Friends of the Program

Your NBA Draft Bust Odds

June 26, 2008 · Leave a Comment

What failure looks like

Tonight, several extremely tall men in ill fitting suits (except for you Jalen Rose, you look great my man) will wait for a squatty Jewish man to call their names and make them instant millionaires, household names, franchise saviors…or maybe complete and total busts who will be looking for work in 3 years in the D League or some 3rd world country.  The influx of younger players and lesser known Euros has made the possibility of a team choosing a complete and total washout very real.  Below our humble list of bust candidates:

  • Derrick Rose, Bust Odds 30-1:  We saw him play in person twice this year.  The best player on the floor both nights.  The fastest person we have ever scene with a basketball in his hands.  Attacks the basket and is super athletic.  FOTP says:  1st pick and a nice ProActive endorsement deal to boot.
  • OJ Mayo, Bust odds 15-1:  Jay Bilas says he’s the most NBA ready player in the draft, scouts ogle his size and speed but question his ability as a true point guard or even a two guard, has an obviously shady past filled with agents, bagmen, and go betweens.  Could be DWade, but could also be a combination of Bassy Telfair and his cousin Starbury.  FOTP says:  He’ll be having sex with team interns and promoting a reasonably priced shoe line by this time next year.

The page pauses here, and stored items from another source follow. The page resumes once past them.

Surrogate-model predictions for real and hypothetical materials:

According to ML-HSE06 + spin-orbit coupling, the Cd0.25Mg0.75S0.9375Se0.0625/Hg0.3125Zn0.6875S0.0625Se0.9375 interface, pseudomorphic on Ge(110) (remark: this method failed a lab check) has a VBO (Cd0.25Mg0.75S0.9375Se0.0625 − Hg0.3125Zn0.6875S0.0625Se0.9375) of -1.43 eV.
According to ML-r²SCAN+rVV10 with HSE06 band edges, single-layer HfS2 on a PtTe2 electrode (remark: this method failed a lab check) has an electron injection barrier of 0.25 eV.
According to ML-r²SCAN with HSE06 band edges, interstitial H in monoclinic Sc2S3 (C2/m) (in the growth that favours it most) (remark: further charges may be stable) has a formation energy (EF = Eg/2) of 0.86 eV.
At the ML-r²SCAN level, a (110)-oriented monoclinic In4Sn surface (C2/m) shows an electron work function of 4.01 eV.
At the ML-r²SCAN level, non-crystalline Hf0.75Y0.25O0.75N0.75 (remark: a learned potential made the glass) shows an ε(0) of 23.6.
According to ML-r²SCAN, the MgRh–amorphous Al2O3 interface (remark: a learned potential made the glass) has an unrelaxed work of separation of 1.95 J/m^2.
According to ML-r²SCAN, a (20-21)-oriented hexagonal MnCo3Sn2 surface (P-6m2) has an electron work function of 4.37 eV.
According to ML-HSE06 + spin-orbit coupling, the CdS1−xTex (x = 0.75)/Cd0.3125Mg0.6875S0.125Te0.875 interface, pseudomorphic on CdS0.25Te0.75(001) (remark: this method failed a lab check) has a VBO (CdS0.25Te0.75 − Cd0.3125Mg0.6875S0.125Te0.875) of 0.34 eV.
At the ML-r²SCAN with HSE06 band edges level, Si on Ga's site in GaAl3P4 (Pm) (remark: further charges may be stable) shows a (0/+) thermodynamic transition level above the valence band edge of 2.27 eV.
At the ML-r²SCANh level, trigonal Lu2HgO4 (P-3m1) shows an E_f of -2.85 eV/atom.
According to ML-r²SCAN, the AuAl2–Ga2AsP(001) interface has an interface energy of 0.94 J/m^2.
At the ML-r²SCAN+rVV10 with HSE06 band edges level, the rhombohedral Bi2Se3(0001)/rhombohedral BaSiF6(10-10) interface, lattice match 2 shows a VBO (Bi2Se3 − BaSiF6) of 4.65 eV.
According to ML-r²SCAN, monoclinic Ca8Cu2In (C2/m) has an E_f of -0.11 eV/atom.
At the ML-r²SCAN level, ScPt3Al2 (P63/mmc) shows a predicted bandgap energy of 0.00 eV.
According to ML-r²SCAN+rVV10, Li2Mg3S4 (R-3m) has a modulus of rigidity (G) of 43.5 GPa.
At the ML-r²SCAN+rVV10 level, L10 MnPt(101)/orthorhombic TiGe2(010) (remark: this method failed a lab check) shows a work of separation per unit area of 2.87 J/m^2.
According to ML-r²SCANh, Sm2Hf7Si17PdO53 (P2) has an E_f of -3.18 eV/atom.
At the ML-HSE06 level, rhombohedral LiCa3YMg3S8 (R-3m) shows an E_f of -1.97 eV/atom.
According to ML-r²SCAN, rhombohedral BiSc3(BO3)4 (R3) has an E_f of -2.95 eV/atom.
According to ML-HSE06, the (011) surface of Ra2ErF7 (P21/c) (from the bulk band edges) (remark: 4f levels left out) has an ionization potential (IP) of 9.00 eV.
At the ML-r²SCAN level, the Ba3Ag–amorphous Al2O3 interface, with 4.5 interfacial O atoms per nm² (remark: a learned potential made the glass; this method failed a lab check) shows an EWF of 3.16 eV.
According to ML-r²SCAN, a neutral Si vacancy in tetragonal ThRhSi3 (I4mm) (Si-rich) has a defect formation energy of 1.21 eV.
At the ML-r²SCAN with hybrid band edges level, amorphous Si0.9Ga0.1O1.67N0.19 on a 4H-SiC substrate (remark: a learned potential made the glass; this method failed a lab check) shows a conduction band offset (CBO, Si0.9Ga0.1O1.67N0.19 relative to 4H-SiC) of 2.37 eV.
At the ML-r²SCAN with HSE06 band edges level, a Sb vacancy in trigonal RbSb(PO4)2 (P-3) (in the growth that favours it most) (remark: further charges may be stable) shows a formation energy (EF = Eg/2) of 7.41 eV.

What's the ML-estimated Debye temperature of CaPPt? It's 290 K.

The accepted ML-estimated bandgap of I4/m Ca₂TiIrO₆ is 0.14 eV.

We take the ML-estimated volume per atom of ScSi₃Co to be 14.89 Å^3.

The ML-estimated work function of CaCd(SeCN)4 is 5.3 electron volts.

RT ML-estimated longitudinal sound velocity of Cu₂Ga₀.₂Ge₀.₈Se₃: 3800 m/s

In MgAl2Se4 the ML-estimated band gap is 4.12 eV at room temperature.

In the case of Sb2Se1.6S1.4 [Pnma], the room-temperature ML-estimated fundamental band gap is 1.42 eV.

As a reference point, NaZnVO₄ has an ML-estimated static dielectric constant of 7.8.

# Neural-network predictions (not calculations)

ML-r²SCAN+rVV10 run on amorphous Ga41Sn39Ge20 oxide (remark: a learned potential made the glass) finished: density = 5.69 g/cm³
ML-HSE run on Ba2NpF8 [C2/m] finished: electronic permittivity = 2.37
ML-r²SCAN run on LaMn2CrC3 [R-3m, rhombohedral] finished: shear modulus = 84 GPa
ML-r²SCAN+rVV10 run on O5H22Al11NSn [P-1] finished: energy of formation = -0.76 eV/atom
ML-r²SCAN+rVV10 with HSE06 band edges run on LiGa5Se8 [P-42m, tetragonal], gallium self-interstitial (remark: further charges may be stable) finished: transition level above valence band (+1/0) = 2.01 eV
ML-HSE06 on a learned potential's paths run on ordered Mg0.125Zn0.875S [F-43m, cubic], Mg_i migration, ion charge: 2, path: the easiest finished: migration barrier = 0.97 eV
ML-r²SCAN+rVV10 run on CuZn(OH)3Cl [P21/m, monoclinic] finished: hole mass = 4.5 m_e
ML-r²SCAN run on CaCuBi(111) surface [F-43m, cubic] finished: work function = 2.93 eV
Estimates, from a fitted model

# ML-estimated energy gap [eV]; ML-estimated bulk modulus B [GPa]
Ag2.06Mg1.02Si0.0855Ge0.4845O0.41Se4 = 1.56, 42.6
Cs0.6Rb0.4CeSe2 = 2.37, 31.5
Zn0.68S0.55Ga0.32P0.45 = 2.53, 77
Ba0.98Eu0.02Fe1.79Se3 = 0.22, 31.1
Rb5KSi2CoO8 = 3.35, 46.8
TmCu3Se3 = 0.90, 67
Mg3H14Se3N2O16 (Cmc21) = 5.34, 33.5
LaK3Br6 = 5.19, 14.3
Eu3P2S8 = 2.33, 40.2
FeCsI3 = 2.38, 13.4
Cu2SbS0.12Se3.88 = 0.67, 40.6
EuLiAsO4 = 2.86, 82
Bi6RuBr10 = 0.95, 20.6
Ti4Ba2S9F2 = 1.17, 53
LuV5Se14 = 0.24, 43.9
Dy2V2TeO10 = 3.14, 107
MoNa3O4 = 1.80, 48.3
InY3S6 = 2.25, 75
Cu1.95Zn1.1Sn0.9408Ge0.0192Se4 = 1.03, 61
Rb2AgLaCl4.2Br1.8 = 4.60, 21.6
NaMg4P3 = 1.98, 48.6
AuSnRbS3 = 2.36, 17.2
Sn2MgO5 = 3.96, 159
Mo0.4W0.6S0.62Se1.38 = 1.68, 52
TaScEu2O7 = 3.13, 164
Sr2Ba0.2Mn0.8Ge2S6O = 3.12, 48.1
SnLiNa3Se4 = 2.20, 22.5
Hg4Sb2I3 = 1.47, 23.1
GaNaO4Zn2 = 3.63, 102
Mg3Ge50N8 = 0.83, 75
NbPrO4 = 4.52, 132
PbSe0.1S0.9 = 0.45, 52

ML estimates for real and hypothetical materials (not simulated directly):

crystal  symmetry  theory  result
Cs5Mo4AsO16  P-1  ML-r2SCAN meta-GGA  electron Frohlich coupling 14.1
CaMgFe4O8 (calcium magnesium iron oxide)  P-31m, no. 162  ML-HSE06 hybrid DFT  largest atomic moment 3.79 μB
Be3Rb6Cs6As4P2  Pmn21, no. 31  ML-r2SCAN+rVV10 shifted to the HSE06 gap  onset of direct absorption at 10 per μm 2.48 eV
CaLaGe2  Amm2  ML-r2SCAN meta-GGA  reflectance (633 nm) 41.5 %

compound, space group, functional, εs
CaV2P2O8, P2/c, ML-r2SCAN+U and HSE06, 8.4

ML estimates for possibly hypothetical materials (not first-principles results)

ML-r2SCAN+U shifted to the HSE06 gap run on Ca₁₀NiCr₉O₄₀ (I4̄m2) finished: E_onset (direct absorption, α = 10/μm) = 2.96 eV
ML-r2SCAN+rVV10 shifted to the HSE06 gap run on Gd₅B₂Br₈ (P1̄) finished: E_onset (direct absorption, α = 10/μm) = 0.93 eV
ML-r2SCAN+U shifted to the HSE06 gap run on Mn2Zr3O8 (P2) finished: E_onset (direct absorption, α = 10/μm) = 5.04 eV
ML-r2SCAN+U shifted to the HSE06 gap run on BaCaCrO₄ (Pnma) finished: E_onset (direct absorption, α = 10/μm) = 4.13 eV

Learned estimates of DFT results:

1. Ca<sub>7</sub>Sn<sub>3</sub>Bi<sub>4</sub>S<sub>19</sub> (P-1, No. 2): ML-r²SCAN+rVV10 shear modulus 26.1 GPa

Surrogate-model predictions for real and hypothetical materials (not calculations):

At the ML-DFT-r2SCAN level, Al2Ni6Ge3Pt3 (P4) shows an intraband plasma frequency of 2.70 eV.

At the ML-r2SCAN+rVV10 level, Ac3In11 (Immm) shows an estimated E_gap of 0.00 eV.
ML estimates for known or invented materials (not calculations):

With ML-r2SCAN, we obtain for Cu₄AuZn [I422, no. 97] an Im ε_inter at ħω = 0.75 eV of 36.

Estimates, from a fitted model

Columns: ML-estimated band gap energy [electronvolts]; ML-estimated Debye temperature θ_D [K]; ML-estimated average atomic volume [Å^3]
Cu3Sb0.7Sn0.3Se4 (I-42m, tetragonal), 0.46 231 22.5
BaGa2SiSe6, 2.8 220 26.1
Se0.3S0.7, 2.3 162 26.1
NI3, 1.6 102 36.8
ScZn2CuSe4, 1.9 237 22.8
Rb3Ag9BiAs3O15, 2.1 201 16.39
Sm2Be2SO7, 5.7 469 12.14
RbEuP4O12, 3.3 372 13.78
As0.23Ba2S5Sb1.77, 1.9 211 27.8
Hf0.8Nb0.2NiN2 (R-3m, rhombohedral), 1.4 490 10.23
In0.7Ga0.3P, 1.7 335 23.8
In7Sb3As4, 0.13 223 30.6
Zn0.951Cu0.0134Ag0.0007S (F-43m), 3.5 339 19.73
TlPb2Cl2.4Br2.6, 3.6 126 29.1
IrNiAs6, 0.47 325 18.41
Rb2CuAs3Se6, 1.4 166 28.8
Sn0.92Zr0.08O2, 4.0 549 11.89
Sr2MgN2, 1.7 353 19.21
SrSiZnSe4, 3.2 234 26.2
Ba2AlNbO6, 3.8 518 12.74
Cu2HgSn0.9Ge0.1S4, 1.0 245 21.0
RbCsS, 3.3 139 38.0
KGeAs, 0.9 257 27.4
SiTe0.4Se1.6, 2.0 149 29.1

Q: What does ML-r2SCAN+rVV10 give for ZnRb4O3 in P2_1/c?
A: The linear pressure coefficient of Eg is 117 meV/GPa.

Task: estimate the ML-r2SCAN+rVV10 result for ScSi2Bi3Te9 in P2_1/m.
Answer: linear pressure coefficient of Eg -108 meV/GPa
Estimates, from a fitted model

ML-estimated average atomic volume [Å³]
MoH14C4S2N2O11 | 9.48
MnAsLiO3 | 13.02
CoAsH6C2NO5 | 9.94
PrAgSe2O8 | 14.20
SbTeS | 28.1
K2Se2Hg | 32.4
BaPr2ZnO5 | 14.93
FeAsSe3 | 22.7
Estimates, from a fitted model

Columns: ML-estimated forbidden gap [electronvolts]; ML-estimated characteristic Debye temperature [K]; ML-estimated volume per atom [Å^3]
SrAgGeAuSe4 = 1.44 163 25.6
ZnWN2 = 1.29 467 10.14
Zn0.09Mn0.91Ga2Se4 = 2.54 238 24.7
Tb2O2.92N0.08 = 4.50 387 15.19
TlPbI2.32Br0.68 = 2.29 103 39.0
GaAgSnSe4 = 1.57 193 26.1
Ba4Na0.1Ag0.9AuO6 = 2.38 256 18.20
Ba7P6H4O24 = 7.17 335 14.41
Eu0.9Ba0.1Ga2Te4 = 1.20 167 32.3
CdSe0.67S0.33 = 1.89 192 27.0
NaAl5S8 = 3.62 346 20.8
EuHgSn0.5Si0.5S4 = 2.18 208 24.3
NiH2Cl2O = 3.71 294 14.11
CsSr0.1Ba0.9F3 = 9.60 218 23.5
Tl2SbP2S7 = 2.24 170 25.4
BaZnGe2O6 = 4.30 373 14.11
RbFe2BiO5 = 1.79 327 14.50
RbNdSe1.8S0.2 = 2.87 216 31.8
Mg7Rh4Se13 = 1.10 256 21.0
Fe2B0.99P3N0.01O12 = 3.46 530 11.53
InTe0.45Se0.329S0.2O0.021 = 0.91 161 28.8
BaGd2BeO5 = 5.48 399 13.26
FeC0.92Si0.08O3 (R-3c) = 3.44 517 9.80
LuMn0.3Fe0.7O3 (P63cm) = 1.52 430 12.18
Ga0.59In0.41As0.76Sb0.24 = 0.60 270 26.0
Cs3Ce0.1Nd0.9Cl6 = 5.06 140 40.2
Cs0.96K0.04Br (Fm-3m, no. 225) = 7.06 136 41.9
lutetium(III) selenide = 2.41 216 27.0
NaGa0.53Fe0.47O2 = 2.96 440 13.32
Ba1.88Ta14.9Nb0.1O32 = 0.25 396 12.57
LaFe5Si3O15 = 2.38 564 11.18
ZnIn6S10 = 2.17 261 22.6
Estimates, from a fitted model

# ML-estimated CTE [10⁻⁶/K]; ML-estimated shear modulus μ [GPa]; ML-estimated volume per atom [Å³]; ML-estimated formation enthalpy [eV/atom]
RbZrPO₄ = 12 35 15.6 -3.02
NaTlS = 29 10 26 -0.76
HoZn₁.₆Al₀.₄ = 14 46 20 -0.48
Na₀.₉₉Mn₀.₄Ni₀.₆O₂ = 12 70 10.1 -1.79
Na₀.₉₉Fe₀.₇₁Ni₀.₂₉S₂ = 18 16 21 -0.86
Ni₀.₇₆Cr₀.₂₄ = 12 90 11.2 0.00
ZnS2O5 = 19 16 13.9 -1.43
Tl₄HgPd₂ = 21 20 22 -0.21
Na₀.₉₄Ti₀.₉Ni₀.₁O₂ [No. 166] = 14 68 10.9 -2.78
indium tellurate (In₂TeO₆) = 5.6 75 12.0 -1.67
Mg₃Cd₇Te₁₀ = 5.1 13 33 -0.66
Ba2NiO3 = 15 38 17.2 -2.35
Lu3Ni2 [P4/mbm] = 14 21 21 -0.42
Cs0.96Rb0.04 = 61 0.76 110 -0.09
nitrate radical (NO₃) = 35 6.2 13.8 -0.03
FePtF₆ = 19 24 12.8 -1.91
EuTaS₄ = 10 26 22 -1.53
MnCo₂S₄ = 12 43 15.9 -0.64
cerium monoxide (CeO) = 12 73 16.2 -3.16
YbFeO₄ = 7.8 65 11.3 -2.29
Sc₃Co₈Ni = 12 57 13.1 -0.32
Al6P = 14 40 18.2 -0.14
Cs3Rb(CrO4)2 [P-3m1] = 32 12 20 -2.12
Pt₀.₉Ir₀.₁ = 9 70 14.9 0.05
KYbS2O8 = 15 27 13.4 -2.31
Ca₀.₀₁Mg₀.₀₂Mn₀.₈₂₄₅Fe₀.₁₄₅₅SiO₃ = 9 55 11.5 -2.71
Cu₁.₈Zn₀.₂O [No. 224] = 2.4 13 12.9 -0.65
Fe85P15 = 11 64 11.6 -0.18
Co0.2Cu0.8O = 10 38 10.3 -0.89
Ba₃SeFe₂O₉ = 12 50 13.9 -2.29
LuO₈RbW₂ = 10 38 13.3 -2.68
MnTeO₄ = 8.0 55 12.2 -1.54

  • Michael Beasley, Bust odds 10-1:  Jeff Van Gundy is calling this guy a hall of famer already.  Dude went to 35 different high schools and ended up in the middle of no where in Manhatten, Kansas.  Had huge numbers in his one year of college, but so did Lee Nailon.  Undersized but very athletic.  FOTP says: pass, proven guys with similar skills will be available as free agents next year.
  • Brook Lopez, Bust odds 6-1:  Scouts like his size and youth (only 19).  Has a twin brother Robin who is the Harvey Grant to Brook’s Horace (read not as good).  Height is at a premium and Lopez is one of the only viable 7 footers in the draft.  Hey NBA, remember Chris Borchardt?  FOTP says: Twins creep us out, pass.
  • Danilo Gallinari, Bust odds 4-1:  He isn’t from this country so we automatically think he is soft as Charmin three-ply with aloe (its a little slice of heaven people!).  The Knicks reportedly love the guy which means he is destined to be an utter failure.  FOTP says:  He kinda looks like Brad Hamilton from Fast Times.
  • Kevin Love, Bust Odds 2-1:  No athletic ability.  Gets by on basketball IQ and hustle.  If Adam Keefe and Mark Madsen had a child his name would be Kevin Love.  FOTP says:  If he falls in the first, pick him up, who doesnt need a milky white presence with a well manicured pencil thin beard?
  • Anthony Randolph, Bust Odds 1-3: We saw him in person this year, and by saw him, we mean looked right through him.  He is 6-10 and might weigh 150 lbs.  Very athletic but was getting pushed around all year inside.  We watched this guy (who will get drafted and improbably have a 10-12 year NBA career) push Randolph around for 40 minutes.  FOTP says: Think Stro Swift without the silly birdman hand gestures.